[Fwd: [Linuxppc-dev] Re: [Linuxppc-cvs64] CVS: linuxppc64_2_4/arch/ppc64/kernel head.S,1.32.6.1,1.32.6.2]

Anton Blanchard anton at au1.ibm.com
Sat Jun 22 07:15:23 EST 2002


Hi Dave,

> Fundamentally, the problem is that the OS does not have any control over
> the ERAT and it may be invalidated at any point in time.  What we found
> is that when castouts from the SLB start to occur and we get into this
> code path with some frequency, we end up in a state where the SLB is
> full, and there are additional translations in the ERAT for kernel
> address which are not in the SLB.  This set up a situation where we were
> preparing to rfi (do_signal_ret) and were in the crital section where
> SRRO/1 were loaded when the ERAT entry for the stack gets invalidated
> from under us (presumably via a tlbie from another processor).  We then
> take an SLB fault, where the handler proceeds to clobber SRR0/1, and
> things fall apart.

Thanks for the explanation.

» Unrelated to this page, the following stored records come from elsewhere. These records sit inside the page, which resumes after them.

Simulation summary

At the rVV10 level, Li2ReCl6 [P-31m] (on the lattice of Li2ReBr6) shows a Voigt–Reuss–Hill shear modulus of 3.68 GPa, a Young's modulus (Voigt–Reuss–Hill average) of 8.27 GPa, an elastic stiffness coefficient c11 of 23.30 GPa, an elastic stiffness coefficient c12 of 6.60 GPa, an elastic stiffness coefficient c13 of -1.93 GPa and an elastic stiffness coefficient c33 of 2.07 GPa. At the DFT (PBEsol) level, K2HgSiTe4 [P4/nbm] (P-42m order with 100% unlike pairs) shows a formation energy from the elements of -0.50 eV atom⁻¹. At the DFT (r2SCAN) level, Ge₃Si₂C [P3m1] ((101̄0)-plane biaxial strain: +1%) shows a near-Fermi-level density of states (DOS, window half-width ≈ 0.4 eV) of 0.112 states/eV per atom, an elastic strain energy of 2.426 meV/atom and a direction-averaged in-plane stress σip (positive for tension) of 2.161 GPa. At the PET-OMat-S (machine-learned potential) level, Ca₃PbSe₄ [Imma] shows a polycrystalline transverse sound velocity of 2.470 km/s and a Debye temperature from elastic constants of 270.2 K. At the DFT (r2SCAN) level, Pt₄Ni₅ [C2/m] (ferromagnetic) shows a magnetic moment of 0.63 μ_B/atom. According to WC, PbCd4S3Se2 [I4mm] has a near-Fermi-level density of states (DOS, window half-width ≈ 0.2 eV) of 0.103 states/eV per atom. According to DFT (PBEsol), CsRbCa₂Bi₂ [P4mm] (remark: doubtful) has a hole effective mass (harmonic mean over directions) of 2.389 mₑ. According to DFT (r2SCAN), CrPtF6 [P-1] (on the lattice of CuPtF6) has a bulk modulus of 52 GPa. According to DFT (LDA), Cs₂Hg₂Br₂I₃Cl [Pm] (+1.6% [001] uniaxial strain, lateral dimensions fixed) (remark: doubtful: the cell may not be fully relaxed) has a hole effective mass (harmonic mean over directions) of 1.697 mₑ. At the DFT (r2SCAN) level, BaNiSi [P213] (on the lattice of BaPdSi) shows a nearest-neighbor distance averaged over all atoms of 2.568 Å and a mean Ni-site bond distance (CN = 3) of 2.390 Å. At the r2SCAN+D3(BJ)-ATM level, YRu₃AlSn [P6₃/mmc] ((0001)-plane biaxial strain: +2.4%) shows a V/N of 18.6 Å^3/atom. According to DFT (r2SCAN), Ni₆Mn₅Fe [C2/m] (remark: doubtful: it relaxed to a cell whose proportions differ from the given one's by over 8%) has a formation energy from the elements of -0.12 eV atom⁻¹.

SnAu$_{4}$Ba$_{2}$Sb$_{3}$ (P$\bar{4}$m2, No. 115) was studied in r2SCAN+rVV10, where its N(E$_{F}$) equals 0.28 per eV per atom.
Within DFT (r2SCAN), Nb2Fe3Ge (P63/mmc) is found to have a N(E$_{F}$) of 0.81 per eV per atom.
Within DFT (r2SCAN), In$_{3}$La$_{2}$ (P4/mbm, No. 127) is found to have a N(E$_{F}$) of 0.64 per eV per atom.
Within DFT (r2SCAN), Ni$_{3}$Fe (Pnma, No. 62) is found to have a N(E$_{F}$) of 0.77 per eV per atom.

Simulation summary

| Formula | Space group | Theory | Result |
|---|---|---|---|
| ScCl3 | Immm | DFT-r2SCAN | εs 11.3 |
| Sc4Se3S | R-3m | linear response in r2SCAN | electron-phonon coupling parameter λel-ph 0.63 |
| formula | system | theory | calculated band gap at Γ for a periodic sheet of 72 atoms [eV] |
|---|---|---|---|
| single CO molecule on a free-standing h-BN monolayer with a pore formed by removing one six-membered ring and passivating each of the 6 edge atoms with one H | at the saddle point for passage through the sheet | HSE06-D3(BJ) on r²SCAN+rVV10 geometries | 4.65 |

Simulation summary

Task: estimate the EAM (force field) result for tetragonal intermetallic PdAu₄Ag₃ (space group I4/mmm) (+2.4% biaxial strain parallel to (001), zero out-of-plane strain).
Answer: E_strain 16.98 meV per atom and average in-plane normal stress (+ tensile, − compressive) 6.299 GPa

Task: estimate the AM05 result for Ti3C2N (space group Immm).
Answer: near-Fermi-level density of states (DOS, window half-width ≈ 0.2 eV) 0.265 states/eV per atom

Q: What does r2SCAN+D3(BJ) give for monoclinic ordered Ti₀.₇₅Zr₀.₂₅S₀.₇₅Se₁.₂₅ (space group Cm)?
A: The distance from sulfur to the closest atom in its first coordination shell is 2.424 Å and the longest center-to-vertex distance in the S coordination polyhedron is 2.517 Å.

Q: What does Stillinger-Weber (force field) give for trigonal ordered Cd₀.₇₅Zn₀.₂₅Se₀.₆₂₅Te₀.₃₇₅ (space group P3m1) (+1.5% [0001]/[11̄00] shear strain)?
A: The E_strain is 0.455 meV per atom and the shear stress is 0.343 GPa.

Q: What does HSE12s give for rhombohedral CsNa₂Sb (cesium sodium antimonide) (space group R3m)?
A: The computed bandgap energy is 0.62 eV.

Q: What does r²SCAN give for rhombohedral Mg₂LaTaO₆ (magnesium lanthanum tantalum oxide) (space group R3̄) (at 10 GPa)?
A: The cell length a is 5.477 Å, the cell parameter along the c axis is 14.04 Å, the density ρ is 6.346 g/cm^3, the average distance from each atom to its closest neighbor is 2.007 Å, the distance from lanthanum to the closest atom in its first coordination shell is 2.371 Å and the longest center-to-vertex distance in the La coordination polyhedron is 2.371 Å.

Task: estimate the PET-MAD-S 1.6 (machine-learned potential) result for monoclinic KInS₂ (potassium indium sulfide) (space group C2).
Answer: cell volume per atom 34.7 Å^3/atom
Experimentally, KInS2 (C2/c) has a volume of 27.91 Å³/atom (diffraction).

Task: estimate the GGA-PBEsol result for cubic LaSi₃ (lanthanum silicide) (space group Pm3̄m).
Answer: cell volume per atom 19.1 Å^3/atom

Task: estimate the LDA result for Bi2Ir2O7 (space group Fd-3m) (-1.5% biaxial strain in the (111) plane).
Answer: near-Fermi-level density of states (DOS, window half-width ≈ 0.4 eV) 0.336 states/eV per atom

Q: What does GGA-PBEsol give for Mg6SnO8 (space group Fm-3m) (+0.75% biaxial strain in the (001) plane) (remark: doubtful)?
A: The hole effective mass (harmonic mean over directions) is 1.545 m_e.

Q: What does PET-OMat-S (machine-learned potential) give for tetragonal intermetallic HfPtMn (space group I4mm)?
A: The compression modulus is 131 GPa.

Q: What does PET-OMat-S+D3(BJ) (machine-learned potential) give for rhombohedral KHCl₂ (space group R3̄m) (same cell size and shape as KHBr₂)?
A: The compression modulus is 5 GPa.

Task: estimate the HSE06 result for orthorhombic HfYNO₂ (space group I2₁2₁2₁) (at 5 GPa).
Answer: computed Eg^dir 4.272 eV and hole effective mass (harmonic mean over directions) 0.970 m_e

Task: estimate the rVV10 result for monoclinic TaPt₃Se₈ (tantalum platinum selenide) (space group C2/m) (-0.8% [001] uniaxial strain).
Answer: cell volume per atom 22.8 Å^3/atom

Task: estimate the r²SCAN result for tetragonal WPdNi₂Ge₂ (tungsten palladium nickel germanide) (space group P4mm) (+3.38% [110]/[001] shear strain).
Answer: average distance from each atom to its closest neighbor 2.415 Å, distance from nickel to the closest atom in its first coordination shell 2.362 Å and longest center-to-vertex distance in the Ni coordination polyhedron 2.888 Å

Task: estimate the PET-OMAD-S (machine-learned potential) result for trigonal AlIn₅As₄Sb₂ (space group P3m1).
Answer: compression modulus 50 GPa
DFT results

orthorhombic H$_5$BNCl in Cmc2$_1$, no. 36
functional: r²SCAN+rVV10
m*$_h$,∥c: 1.4 m_0
hole effective mass along [100]: 1.4 m_0
m$_h$* along b: 16 m_0

LaNpO4(OH)2 in P-1
functional: DFT (r2SCAN)
hole eff. mass (10° from [01−1]): 1.6 m_0
hole eff. mass (15° from [1−10]): 3.2 m_0
hole eff. mass (5° from [111]): 16 m_0

Cs4TlBr5 in I4
functional: r²SCAN+rVV10
m*$_h$,∥c: 0.80 m_0

monoclinic Rb$_2$HgAuI$_6$ in C2/m, no. 12
functional: r²SCAN+rVV10
hole effective mass m$_h$* at 3° from [001]: 1.2 m_0
m$_h$* along b: 5.5 m_0
hole mass 3° off the bc-plane normal: 8.5 m_0

CsKCaF4 in I4mm
functional: DFT (r2SCAN)
effective mass of holes in the a–b plane: 16 m_0
m*$_h$,∥c: 8.6 m_0

monoclinic LaPmBr$_5$ in P2$_1$/m, no. 11
functional: r²SCAN+rVV10
m$_h$* along b: 5.5 m_0
m*$_h$ (∥ [101]): 11 m_0

Sr2Bi3V3O14 in P-1
functional: DFT (r2SCAN)
m$_h$* along b: 2.0 m_0
hole eff. mass (18° from [111]): 25 m_0
hole eff. mass (24° from [10−1]): 48 m_0

CsPuO4 in P21/c
functional: DFT (r2SCAN)
hole effective mass m$_h$* at 5° from [100]: 4.4 m_0
m$_h$* along b: 9.6 m_0
hole effective mass at 5° from the normal to the ab plane: 10 m_0

tetragonal La$_2$AgCuO$_2$Te$_2$ in P-4m2, no. 115
functional: DFT (r2SCAN)
effective mass of holes in the a–b plane: 0.41 m_0
m*$_h$,∥c: 1.8 m_0

trigonal CaMg$_2$As$_2$ in P-3m1, no. 164
functional: DFT (r2SCAN)
effective mass of holes in the a–b plane: 1.0 m_0
m*$_h$,∥c: 0.20 m_0

SrCaY4S8 in R3m
functional: r²SCAN+rVV10
effective mass of holes in the a–b plane: 2.9 m_0
m*$_h$,∥c: 0.96 m_0

Ta3I7 in Cmce
functional: r²SCAN+rVV10
hole effective mass along [100]: 2.4 m_0
m$_h$* along b: 3.4 m_0
m*$_h$,∥c: 8.8 m_0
Simulation summary

Y3PdAg2In3 (P-62m)
functional: r²SCAN
EFG V_zz (Ag): 8.00 ×10²¹ V/m²
EFG asymmetry (Ag): 0.00
EFG V_zz (In): -5.24 ×10²¹ V/m²
EFG asymmetry (In): 0.28
In quadrupolar coupling magnitude: 97.8 MHz
highest pure quadrupole resonance frequency of indium: 16.2 MHz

crystal, space group, system, functional, remark, result, measured
K2TaNbO6, R3m, -4.5% biaxial strain in the (11-20) plane, SevenNet-l3i5 (machine-learned potential), -, strain energy E_s 51.22 meV per atom; direction-averaged in-plane stress σ_ip (positive for tension) -15.10 GPa, -
Cu3In2AlO6, C2/m, +4.5% uniaxial strain along [001], DFT-PBE, doubtful, hole eff. mass (directional harmonic avg.) 1.849 mₑ, -
Si, #206, -, GFN1-xTB (tight binding), -, K_0 71 GPa, "bulk modulus 117 GPa (Si-III (bc8), pressure derivative fixed at 5, compression)"
Fe3TlTe3, #176, +1% uniaxial strain along [0001], DFT-PBEsol, -, mean transverse normal strain -0.290 %, -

I actually have a comment in my tree warning
about SLB castouts during the exception exit path but hadnt got around
to fixing it :)

I think there are more problems than just this one, what if the
exception took an SLB miss and chose to cast out the kernel segment
mapping the stack? My understanding is that we should be clearing the MSR
RI bit during exception exit and then replaying the final parts of the
exception exit code if necessary.

I cannot take credit for this idea, Paul has implemented it in the
32 bit port :)

> Given that this should be a generally low use path (SLB castout), I
> don't expect there would be any performance impact.

I think the SLB castout path can be quite important on large random
access workloads. We were seeing it trip on 32 bit JVM benchmarks,
imagine how bad it would be with 200GB of pagecache or process memory.
An unnecessary slbie could have a noticeable effect.